The DiDonatos were not complete strangers to such an effort. They had recently helped some friends renovate a Craftsman home in Berkeley.

Even so, they had not tackled anything like this. They did have concerns about removing the asbestos. What dangers and risks might there be for themselves, their two young children and the neighbors? Since Laura was the one pushing to do it, she went about researching asbestos removal and concluded that they could do it themselves. Well, actually, SHE would be doing it. As a stay-at-home mom, she had the time to tackle the project.

Two years later, the deed was done. “You know, it always takes longer than you think.”
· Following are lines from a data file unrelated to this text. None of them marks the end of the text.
Computed values

| Compound | Space group | System | Theory | Remark | Result |
|---|---|---|---|---|---|
| CdHg2ZnTeS3 | No. 8 | - | r2SCAN | - | maximum zone-centre phonon frequency ω_max of the modelled cell 285.0 cm⁻¹; ΔE_mix vs. Cm CdHg2ZnTe4 and Cm CdHg2ZnS4 59.91 meV atom⁻¹ |
| nickel monoxide | No. 166 | -0.75% uniaxial strain parallel to [11-20] | SevenNet-l3i5 (machine-learned potential) | - | maximum zone-centre phonon frequency ω_max of the modelled cell 388.6 cm⁻¹; ΔE vs. the undeformed cell 0.329 meV atom⁻¹; σ_uniaxial (tensile > 0) -1.484 GPa |
| Ca2FeO3 | No. 71 | - | PBEsol | not the ground state; doubtful: it relaxed to a cell whose proportions differ from the given one's by over 8% | maximum zone-centre phonon frequency ω_max of the modelled cell 502.1 cm⁻¹; highest spin magnetic moment among all atomic sites 3.422 μB |
| TeSeO4 | No. 26 | - | SevenNet-0+D3(BJ) (machine-learned potential) | doubtful: it relaxed to a cell whose proportions differ from the given one's by over 8% | maximum zone-centre phonon frequency ω_max of the modelled cell 823.0 cm⁻¹; ΔE_mix vs. Pmc21 SeO2 and Pmc21 TeO2 -3.206 meV atom⁻¹ |
| Ba3GeO | No. 221 | - | r2SCAN | - | maximum zone-centre phonon frequency ω_max of the modelled cell 318.4 cm⁻¹ |
| HfTiN | No. 65 | - | PET-MAD-S 1.6 (machine-learned potential) | - | maximum zone-centre phonon frequency ω_max of the modelled cell 603.4 cm⁻¹; ΔE_mix vs. P42/mnm Ti2N and P42/mnm Hf2N 18.99 meV atom⁻¹ |
| Pb2Sn2Se2STe | Cm | - | PBEsol | - | maximum zone-centre phonon frequency ω_max of the modelled cell 165.7 cm⁻¹; ΔE_mix vs. Cm Pb2Sn2S3Te and Cm Pb2Sn2Se3Te 1.835 meV atom⁻¹ |
| Mg2AlGa3O8 | No. 8 | - | HSE06 | - | maximum zone-centre phonon frequency ω_max of the modelled cell 755.1 cm⁻¹; ΔE_mix vs. Cmcm MgAl2O4 and Cmcm MgGa2O4 5.346 meV atom⁻¹ |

They were very pleased to find that the original wood shingles were for the most part in good shape. Removing the nails and patching all the holes was actually the most tedious part of the job. One unexpected discovery was the presence of a large honeybee nest that had been growing in a wall cavity. Rather than exterminate them, a beekeeper from Berkeley was called in to safely take them away.

Another major project undertaken was the kitchen remodel. Joe says, “Laura is the motivator. I tell her to design it and make me a list.” The result is a beautiful, very natural feeling space that is so pleasant to work in and blends perfectly in an old house. Bricks removed from an almost crumbling chimney were recycled into a patio.

Was it worth the effort? They said yes. Although it was at times very frustrating, it was also rewarding. As Laura spent her days outside on a ladder, neighbors were watching and admiring. She proudly exclaims: “the neighbors were thrilled!” She goes on to say they are hopeful that they might inspire others to do the same.